Report: US Official Warns of Veto of Palestinian UN Bid

The United States’ response to Palestinian plans to seek statehood recognition at the United Nations took a much sterner tone this week, with an official warning of a veto at the UN Security Council and even a cut in aid, according to a Palestinian official. While the US has repeatedly expressed opposition or concern regarding a Palestinian statehood recognition bid at the United Nations, they had been cautious in publicly committing to a veto vote. However, behind the scenes, US Consul-General in Jerusalem Daniel Rubinstein has warned they will do just that according to the WAFA Palestinian news agency.

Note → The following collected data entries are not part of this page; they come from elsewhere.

- brandtite Ca2Mn(AsO4)2·2H2O: r2SCAN+U electron mass (at 11° from [101]) 0.46 m_e, electron mass (at 9° from [10−1]) 0.48 m_e, electron mass (along b) 0.49 m_e
- C24H20BCs (cesium tetraphenylborate) (space group I-42m): r2SCAN+rVV10 bulk modulus 9 GPa
- Li5Hg3 (space group Cmmm): r2SCAN width of hyperbolic range 0.00 eV, mean interband ε2 from 800 to 2500 nm 41
- GaAlTeS (space group P3m1): r2SCAN+rVV10 distance to the next valence band 0.00 eV
- Sc5Ga2Si (space group I4/mcm): r2SCAN nearest neighbours (Ga–Ga) 2.62 Å, nearest neighbours (Sc–Ga) 2.82 Å, nearest neighbours (Sc–Si) 2.97 Å
- Y3Bi2S (space group P-3m1): r2SCAN+rVV10 (remark: metallic, and in good metals electrons carry most of the heat) bulk over shear modulus 1.63, longitudinal sound speed 4.20 km/s, transverse sound speed 2.44 km/s, mean sound speed 2.70 km/s, Debye temperature 267 K, minimum lattice thermal conductivity 0.55 W/(m K)
- Li4RhSnO6 (space group C2): r2SCAN electrons per atom (filled shells, Rh 4d) 7.0, band centre from the valence band top (filled shells, Rh 4d) -3.23 eV, electrons per atom (filled shells, Sn 5s) 0.7, band centre from the valence band top (filled shells, Sn 5s) -6.89 eV, electrons per atom (filled shells, Sn 5p) 0.9, band centre from the valence band top (filled shells, Sn 5p) -4.87 eV
- Ba4Pd3ThO12 (space group R-3m): r2SCAN hole mass (in the ab plane) 5.5 m_e, hole mass (along c) 3.3 m_e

Calculated properties

When Sn₃SO₆ [P2₁/m] is calculated with DFT (PBEsol) (remark: doubtful: it includes the strain energy of another functional's geometry), the ΔEf is -1.38 eV per atom.
When Ag₂AuSn [Pm] is calculated with r2SCAN meta-GGA (remark: doubtful: it includes the strain energy of another functional's geometry), the ΔEf is -0.02 eV per atom.
We ran DFT (PBEsol) on ScBa₂TaO₆ [Pmm2] (remark: doubtful: it includes the strain energy of another functional's geometry) and found that its ΔEf is -3.20 eV per atom.
We ran DFT (PBE) on Pb₂Zr₂Ni₃O₈ [I4/mmm] (remark: doubtful: it includes the strain energy of another functional's geometry) and found that its ΔEf is -1.55 eV per atom.
When CdVAsO6 [P-1] is calculated with DFT (PBEsol), the ΔEf is -1.61 eV per atom.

Citing a statement from the office of key Palestinian official Saeb Erekat, WAFA reported that Rubinstein told Erekat the US would veto a Palestinian statehood recognition proposal at the powerful UN Security Council. The US is one of five nations with veto power on the Council, a UN body that does have legally binding authority to recognize a Palestinian state, unlike the UN General Assembly.

In light of the anticipated US veto at the Council, now reportedly confirmed, the Palestinians had been expected to turn to the General Assembly to seek a more symbolic vote on their UN status that wouldn’t legally recognize their state but could increase their options in a diplomatic offensive against Israel. However, Erekat said Rubinstein warned him against that step as well.

Saying that the US thinks it is better if the Palestinians reach an agreement with Israel through direct negotiations and feels a UN approach would be “useless and futile,” Erekat said Rubinstein told him the US Congress would cut financial aid to the Palestinians if they went to the General Assembly as planned.

The US Congress has threatened such a step before, but the warning from a US official seems to further indicate the likelihood of the move being fully carried out.

The US, Israel, Germany and others have expressed their opposition to a Palestinian UN bid. The Americans have repeatedly called such a step “unhelpful” to the peace process. Israel has expressed concern that a UN General Assembly vote would codify tougher Palestinian positions with their automatic majority at the UN and would therefore make compromise even less likely.